**Task instructions**. Quote exactly and only this range of lines in the data below: the line that holds "barium silicide BaSi2;" to the line that holds "Ti-Mo compound TiMo;", both included.

━━ Source information ━━

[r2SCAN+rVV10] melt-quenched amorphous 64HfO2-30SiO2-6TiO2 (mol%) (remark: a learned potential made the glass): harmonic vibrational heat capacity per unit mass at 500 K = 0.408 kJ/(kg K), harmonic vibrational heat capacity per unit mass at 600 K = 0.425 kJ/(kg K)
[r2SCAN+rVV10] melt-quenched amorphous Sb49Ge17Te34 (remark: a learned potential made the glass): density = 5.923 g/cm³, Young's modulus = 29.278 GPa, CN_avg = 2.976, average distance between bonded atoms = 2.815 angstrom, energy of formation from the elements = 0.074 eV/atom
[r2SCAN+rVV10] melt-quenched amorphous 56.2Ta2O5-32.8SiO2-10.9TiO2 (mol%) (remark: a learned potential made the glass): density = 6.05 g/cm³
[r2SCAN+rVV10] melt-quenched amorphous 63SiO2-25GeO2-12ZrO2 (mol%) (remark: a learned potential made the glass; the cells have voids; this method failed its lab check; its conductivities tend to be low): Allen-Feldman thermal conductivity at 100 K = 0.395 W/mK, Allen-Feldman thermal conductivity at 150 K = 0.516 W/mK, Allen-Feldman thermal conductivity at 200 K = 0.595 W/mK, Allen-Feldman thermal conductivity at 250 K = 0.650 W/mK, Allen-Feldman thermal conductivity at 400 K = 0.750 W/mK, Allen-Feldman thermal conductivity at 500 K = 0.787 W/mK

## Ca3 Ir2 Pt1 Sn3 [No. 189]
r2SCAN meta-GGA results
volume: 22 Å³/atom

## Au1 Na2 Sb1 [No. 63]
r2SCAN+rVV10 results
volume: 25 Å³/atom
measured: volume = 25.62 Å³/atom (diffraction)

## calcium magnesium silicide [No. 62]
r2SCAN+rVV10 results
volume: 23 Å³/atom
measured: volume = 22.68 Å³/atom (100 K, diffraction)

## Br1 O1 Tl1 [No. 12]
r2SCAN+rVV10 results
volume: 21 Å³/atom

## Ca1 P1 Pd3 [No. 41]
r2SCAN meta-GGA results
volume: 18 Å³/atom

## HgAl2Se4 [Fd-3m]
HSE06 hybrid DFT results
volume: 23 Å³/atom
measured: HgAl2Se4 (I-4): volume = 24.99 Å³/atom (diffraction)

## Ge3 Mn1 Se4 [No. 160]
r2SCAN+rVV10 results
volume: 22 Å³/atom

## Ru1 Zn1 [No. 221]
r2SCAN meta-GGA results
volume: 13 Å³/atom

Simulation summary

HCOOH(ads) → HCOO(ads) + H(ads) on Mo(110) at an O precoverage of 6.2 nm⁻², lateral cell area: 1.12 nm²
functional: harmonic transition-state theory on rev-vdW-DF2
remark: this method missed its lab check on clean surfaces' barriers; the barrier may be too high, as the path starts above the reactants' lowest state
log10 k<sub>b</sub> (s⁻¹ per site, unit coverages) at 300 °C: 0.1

━━━
━━ Source information ━━

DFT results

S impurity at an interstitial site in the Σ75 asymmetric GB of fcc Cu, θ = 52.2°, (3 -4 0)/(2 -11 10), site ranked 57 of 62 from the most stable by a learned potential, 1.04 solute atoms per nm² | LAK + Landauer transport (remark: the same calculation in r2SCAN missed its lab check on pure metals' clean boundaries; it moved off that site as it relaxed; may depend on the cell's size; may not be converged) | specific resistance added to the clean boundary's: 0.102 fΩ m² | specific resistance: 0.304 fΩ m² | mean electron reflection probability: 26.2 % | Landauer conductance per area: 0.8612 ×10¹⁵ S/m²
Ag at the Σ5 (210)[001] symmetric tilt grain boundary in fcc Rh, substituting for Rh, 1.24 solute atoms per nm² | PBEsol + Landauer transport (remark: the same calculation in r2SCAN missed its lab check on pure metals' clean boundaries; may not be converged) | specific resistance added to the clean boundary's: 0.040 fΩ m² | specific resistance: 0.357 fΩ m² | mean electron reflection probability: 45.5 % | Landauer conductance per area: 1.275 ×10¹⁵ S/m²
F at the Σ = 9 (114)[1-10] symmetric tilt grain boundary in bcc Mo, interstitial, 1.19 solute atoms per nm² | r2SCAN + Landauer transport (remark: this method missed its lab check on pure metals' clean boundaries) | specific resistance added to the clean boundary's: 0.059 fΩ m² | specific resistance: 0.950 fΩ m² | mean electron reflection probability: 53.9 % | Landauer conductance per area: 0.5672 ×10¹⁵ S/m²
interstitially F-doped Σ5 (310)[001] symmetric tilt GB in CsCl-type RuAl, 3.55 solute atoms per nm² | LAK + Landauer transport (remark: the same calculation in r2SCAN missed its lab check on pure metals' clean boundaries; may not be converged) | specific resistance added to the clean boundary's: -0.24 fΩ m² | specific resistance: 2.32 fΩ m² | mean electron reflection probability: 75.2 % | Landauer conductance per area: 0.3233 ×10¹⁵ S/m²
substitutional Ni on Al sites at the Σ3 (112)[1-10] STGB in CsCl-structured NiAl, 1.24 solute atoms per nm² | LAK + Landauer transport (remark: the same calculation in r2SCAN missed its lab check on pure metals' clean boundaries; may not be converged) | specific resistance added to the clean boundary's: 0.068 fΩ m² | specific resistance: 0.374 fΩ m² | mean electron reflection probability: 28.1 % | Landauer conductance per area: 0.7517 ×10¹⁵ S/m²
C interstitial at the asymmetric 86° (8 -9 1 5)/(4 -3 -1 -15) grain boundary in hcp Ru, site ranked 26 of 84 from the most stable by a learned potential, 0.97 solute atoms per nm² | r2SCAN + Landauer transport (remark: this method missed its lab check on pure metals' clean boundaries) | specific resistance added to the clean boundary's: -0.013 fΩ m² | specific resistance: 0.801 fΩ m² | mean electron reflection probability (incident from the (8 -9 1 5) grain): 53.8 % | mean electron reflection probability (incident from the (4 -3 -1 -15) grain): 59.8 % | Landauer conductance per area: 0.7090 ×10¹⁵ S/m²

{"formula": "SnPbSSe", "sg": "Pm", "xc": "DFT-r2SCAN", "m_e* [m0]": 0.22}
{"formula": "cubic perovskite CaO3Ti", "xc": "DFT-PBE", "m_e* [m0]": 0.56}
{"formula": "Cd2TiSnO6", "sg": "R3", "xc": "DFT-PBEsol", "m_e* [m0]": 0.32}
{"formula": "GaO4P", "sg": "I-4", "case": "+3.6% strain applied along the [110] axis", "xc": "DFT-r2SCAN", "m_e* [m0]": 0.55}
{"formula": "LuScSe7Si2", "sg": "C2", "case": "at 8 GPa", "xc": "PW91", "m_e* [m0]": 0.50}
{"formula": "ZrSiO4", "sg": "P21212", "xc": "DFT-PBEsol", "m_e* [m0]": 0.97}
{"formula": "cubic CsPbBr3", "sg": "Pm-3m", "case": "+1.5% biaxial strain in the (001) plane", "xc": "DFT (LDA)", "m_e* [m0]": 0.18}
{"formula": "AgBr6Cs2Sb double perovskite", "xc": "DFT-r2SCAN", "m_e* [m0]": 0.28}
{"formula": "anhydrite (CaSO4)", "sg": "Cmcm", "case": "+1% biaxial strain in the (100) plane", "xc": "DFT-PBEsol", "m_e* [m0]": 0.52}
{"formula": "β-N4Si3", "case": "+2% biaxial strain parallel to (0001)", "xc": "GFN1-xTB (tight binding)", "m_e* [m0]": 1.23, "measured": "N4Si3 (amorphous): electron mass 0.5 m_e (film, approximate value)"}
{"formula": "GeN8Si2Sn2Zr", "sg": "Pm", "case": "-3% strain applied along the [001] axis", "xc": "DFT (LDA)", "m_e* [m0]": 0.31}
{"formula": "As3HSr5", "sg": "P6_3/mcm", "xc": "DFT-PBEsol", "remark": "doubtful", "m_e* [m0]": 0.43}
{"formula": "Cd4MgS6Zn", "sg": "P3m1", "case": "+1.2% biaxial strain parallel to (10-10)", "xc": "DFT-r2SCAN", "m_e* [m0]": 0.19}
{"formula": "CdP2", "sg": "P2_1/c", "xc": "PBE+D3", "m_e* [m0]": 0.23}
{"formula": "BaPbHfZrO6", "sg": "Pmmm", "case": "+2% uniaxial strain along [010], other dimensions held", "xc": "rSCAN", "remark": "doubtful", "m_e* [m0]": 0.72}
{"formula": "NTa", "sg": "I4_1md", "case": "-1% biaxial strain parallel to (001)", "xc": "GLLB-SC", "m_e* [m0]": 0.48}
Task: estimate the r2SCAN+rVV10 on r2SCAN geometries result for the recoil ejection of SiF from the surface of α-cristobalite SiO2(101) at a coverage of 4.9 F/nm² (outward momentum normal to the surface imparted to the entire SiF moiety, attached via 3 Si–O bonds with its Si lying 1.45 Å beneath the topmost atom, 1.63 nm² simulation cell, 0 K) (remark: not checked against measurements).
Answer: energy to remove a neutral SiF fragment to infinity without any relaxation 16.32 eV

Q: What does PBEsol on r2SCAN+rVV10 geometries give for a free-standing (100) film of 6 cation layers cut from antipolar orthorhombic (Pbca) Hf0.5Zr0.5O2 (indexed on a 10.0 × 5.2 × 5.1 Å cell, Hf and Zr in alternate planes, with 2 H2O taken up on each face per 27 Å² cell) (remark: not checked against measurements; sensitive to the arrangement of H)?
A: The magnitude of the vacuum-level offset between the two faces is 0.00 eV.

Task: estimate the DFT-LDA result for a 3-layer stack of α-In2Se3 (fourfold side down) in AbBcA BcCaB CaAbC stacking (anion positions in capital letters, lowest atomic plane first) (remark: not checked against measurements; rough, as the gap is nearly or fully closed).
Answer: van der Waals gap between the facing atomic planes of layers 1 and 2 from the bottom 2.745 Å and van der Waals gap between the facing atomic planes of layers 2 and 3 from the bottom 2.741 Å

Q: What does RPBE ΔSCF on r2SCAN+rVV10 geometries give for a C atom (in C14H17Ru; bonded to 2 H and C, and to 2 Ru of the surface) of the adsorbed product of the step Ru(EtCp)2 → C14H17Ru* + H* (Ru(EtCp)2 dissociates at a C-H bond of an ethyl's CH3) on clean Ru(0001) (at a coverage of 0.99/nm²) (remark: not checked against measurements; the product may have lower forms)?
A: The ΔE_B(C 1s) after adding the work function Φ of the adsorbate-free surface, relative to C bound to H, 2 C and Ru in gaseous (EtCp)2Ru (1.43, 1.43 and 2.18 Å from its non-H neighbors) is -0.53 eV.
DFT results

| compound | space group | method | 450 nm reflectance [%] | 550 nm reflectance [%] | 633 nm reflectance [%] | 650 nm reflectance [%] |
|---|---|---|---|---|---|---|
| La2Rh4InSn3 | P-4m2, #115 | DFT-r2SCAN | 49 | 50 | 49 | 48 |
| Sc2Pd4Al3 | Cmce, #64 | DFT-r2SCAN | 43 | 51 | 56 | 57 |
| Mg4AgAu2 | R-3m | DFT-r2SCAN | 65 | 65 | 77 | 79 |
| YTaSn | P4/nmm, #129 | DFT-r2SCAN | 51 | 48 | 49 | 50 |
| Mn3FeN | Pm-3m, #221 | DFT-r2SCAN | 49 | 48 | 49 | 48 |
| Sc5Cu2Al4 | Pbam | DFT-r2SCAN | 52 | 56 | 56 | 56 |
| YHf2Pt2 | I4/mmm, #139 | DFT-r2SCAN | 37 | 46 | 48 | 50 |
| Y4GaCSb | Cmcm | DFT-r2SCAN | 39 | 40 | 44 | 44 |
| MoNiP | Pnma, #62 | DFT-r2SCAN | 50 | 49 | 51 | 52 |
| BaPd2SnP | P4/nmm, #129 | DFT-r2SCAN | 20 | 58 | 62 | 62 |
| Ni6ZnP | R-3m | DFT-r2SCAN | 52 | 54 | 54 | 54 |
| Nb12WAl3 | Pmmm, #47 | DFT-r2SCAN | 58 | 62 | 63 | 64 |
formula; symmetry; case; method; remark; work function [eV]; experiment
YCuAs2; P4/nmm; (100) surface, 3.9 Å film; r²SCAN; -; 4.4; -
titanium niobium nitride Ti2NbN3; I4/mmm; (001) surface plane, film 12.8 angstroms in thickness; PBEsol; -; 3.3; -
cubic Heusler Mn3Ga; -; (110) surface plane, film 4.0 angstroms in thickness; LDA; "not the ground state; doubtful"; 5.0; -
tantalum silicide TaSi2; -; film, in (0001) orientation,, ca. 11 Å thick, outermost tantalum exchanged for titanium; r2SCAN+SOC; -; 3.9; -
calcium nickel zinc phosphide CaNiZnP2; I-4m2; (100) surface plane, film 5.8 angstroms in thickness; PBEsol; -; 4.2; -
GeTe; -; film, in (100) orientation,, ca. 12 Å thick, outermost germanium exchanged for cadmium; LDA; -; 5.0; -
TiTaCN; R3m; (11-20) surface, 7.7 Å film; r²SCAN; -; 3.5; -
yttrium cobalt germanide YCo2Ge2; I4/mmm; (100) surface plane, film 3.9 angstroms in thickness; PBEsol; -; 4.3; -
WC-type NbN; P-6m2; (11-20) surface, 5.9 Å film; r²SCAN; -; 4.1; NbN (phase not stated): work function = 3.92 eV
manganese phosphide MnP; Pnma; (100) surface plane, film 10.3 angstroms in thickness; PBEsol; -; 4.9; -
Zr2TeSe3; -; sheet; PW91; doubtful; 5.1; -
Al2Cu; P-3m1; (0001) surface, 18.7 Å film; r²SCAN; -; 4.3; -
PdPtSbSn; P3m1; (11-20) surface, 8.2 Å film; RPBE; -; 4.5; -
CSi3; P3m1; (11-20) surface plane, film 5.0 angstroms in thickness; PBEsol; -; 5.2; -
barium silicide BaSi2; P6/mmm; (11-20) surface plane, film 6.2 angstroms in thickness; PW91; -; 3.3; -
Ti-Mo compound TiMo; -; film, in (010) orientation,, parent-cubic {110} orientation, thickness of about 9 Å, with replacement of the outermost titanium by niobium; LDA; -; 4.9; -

━━━
━━ Source information ━━

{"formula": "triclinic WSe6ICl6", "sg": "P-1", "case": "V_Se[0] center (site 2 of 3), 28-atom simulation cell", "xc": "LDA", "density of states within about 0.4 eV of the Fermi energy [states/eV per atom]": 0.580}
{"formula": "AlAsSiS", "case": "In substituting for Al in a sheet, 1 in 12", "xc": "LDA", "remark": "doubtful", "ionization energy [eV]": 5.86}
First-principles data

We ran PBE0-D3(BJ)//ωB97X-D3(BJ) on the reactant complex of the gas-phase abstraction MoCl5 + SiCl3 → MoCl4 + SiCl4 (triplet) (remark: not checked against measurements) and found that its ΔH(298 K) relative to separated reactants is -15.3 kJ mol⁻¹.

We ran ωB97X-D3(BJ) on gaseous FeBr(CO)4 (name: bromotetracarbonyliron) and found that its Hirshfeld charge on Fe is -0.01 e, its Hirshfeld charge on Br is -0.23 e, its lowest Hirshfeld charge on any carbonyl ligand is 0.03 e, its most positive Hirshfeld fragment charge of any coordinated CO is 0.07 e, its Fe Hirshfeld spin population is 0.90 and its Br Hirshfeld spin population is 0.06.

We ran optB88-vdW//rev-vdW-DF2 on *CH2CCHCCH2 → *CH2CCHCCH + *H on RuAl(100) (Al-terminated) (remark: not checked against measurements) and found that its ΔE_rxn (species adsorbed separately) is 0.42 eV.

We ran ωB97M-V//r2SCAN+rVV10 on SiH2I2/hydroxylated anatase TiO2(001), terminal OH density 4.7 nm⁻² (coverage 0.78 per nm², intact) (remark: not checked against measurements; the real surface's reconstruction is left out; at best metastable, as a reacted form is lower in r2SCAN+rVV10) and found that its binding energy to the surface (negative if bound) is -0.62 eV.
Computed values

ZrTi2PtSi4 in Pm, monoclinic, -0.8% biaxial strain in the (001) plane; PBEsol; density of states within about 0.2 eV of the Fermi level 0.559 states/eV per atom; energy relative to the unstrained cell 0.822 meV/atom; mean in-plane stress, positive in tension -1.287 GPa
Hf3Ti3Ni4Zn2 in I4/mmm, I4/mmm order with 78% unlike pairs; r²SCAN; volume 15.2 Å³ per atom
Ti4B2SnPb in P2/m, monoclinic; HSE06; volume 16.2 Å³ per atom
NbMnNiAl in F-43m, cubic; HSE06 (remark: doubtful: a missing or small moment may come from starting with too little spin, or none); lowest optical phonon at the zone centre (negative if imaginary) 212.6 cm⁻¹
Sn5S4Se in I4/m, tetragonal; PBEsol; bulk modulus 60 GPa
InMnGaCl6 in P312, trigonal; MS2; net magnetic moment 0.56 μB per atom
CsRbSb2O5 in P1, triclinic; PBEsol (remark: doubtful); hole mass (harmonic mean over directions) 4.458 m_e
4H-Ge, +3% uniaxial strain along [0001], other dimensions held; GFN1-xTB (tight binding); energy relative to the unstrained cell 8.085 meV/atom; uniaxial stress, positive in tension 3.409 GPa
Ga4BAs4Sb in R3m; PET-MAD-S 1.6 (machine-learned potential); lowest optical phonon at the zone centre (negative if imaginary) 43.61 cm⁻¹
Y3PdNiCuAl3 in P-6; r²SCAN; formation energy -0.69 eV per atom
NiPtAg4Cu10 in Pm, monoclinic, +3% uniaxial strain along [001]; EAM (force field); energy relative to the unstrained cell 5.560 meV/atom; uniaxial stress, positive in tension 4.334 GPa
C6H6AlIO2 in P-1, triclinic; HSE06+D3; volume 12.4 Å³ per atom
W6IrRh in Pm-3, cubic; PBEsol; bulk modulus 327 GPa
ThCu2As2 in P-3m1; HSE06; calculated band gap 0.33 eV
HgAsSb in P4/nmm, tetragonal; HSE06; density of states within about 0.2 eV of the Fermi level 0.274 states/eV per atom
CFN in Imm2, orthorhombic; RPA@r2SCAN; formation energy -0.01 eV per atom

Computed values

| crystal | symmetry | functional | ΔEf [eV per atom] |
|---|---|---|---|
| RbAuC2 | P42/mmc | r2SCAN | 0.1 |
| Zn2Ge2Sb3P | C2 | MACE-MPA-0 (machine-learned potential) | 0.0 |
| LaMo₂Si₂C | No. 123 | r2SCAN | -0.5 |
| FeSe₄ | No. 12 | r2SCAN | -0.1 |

━━━

**Response below**.
barium silicide BaSi2; P6/mmm; (11-20) surface plane, film 6.2 angstroms in thickness; PW91; -; 3.3; -
Ti-Mo compound TiMo; -; film, in (010) orientation,, parent-cubic {110} orientation, thickness of about 9 Å, with replacement of the outermost titanium by niobium; LDA; -; 4.9; -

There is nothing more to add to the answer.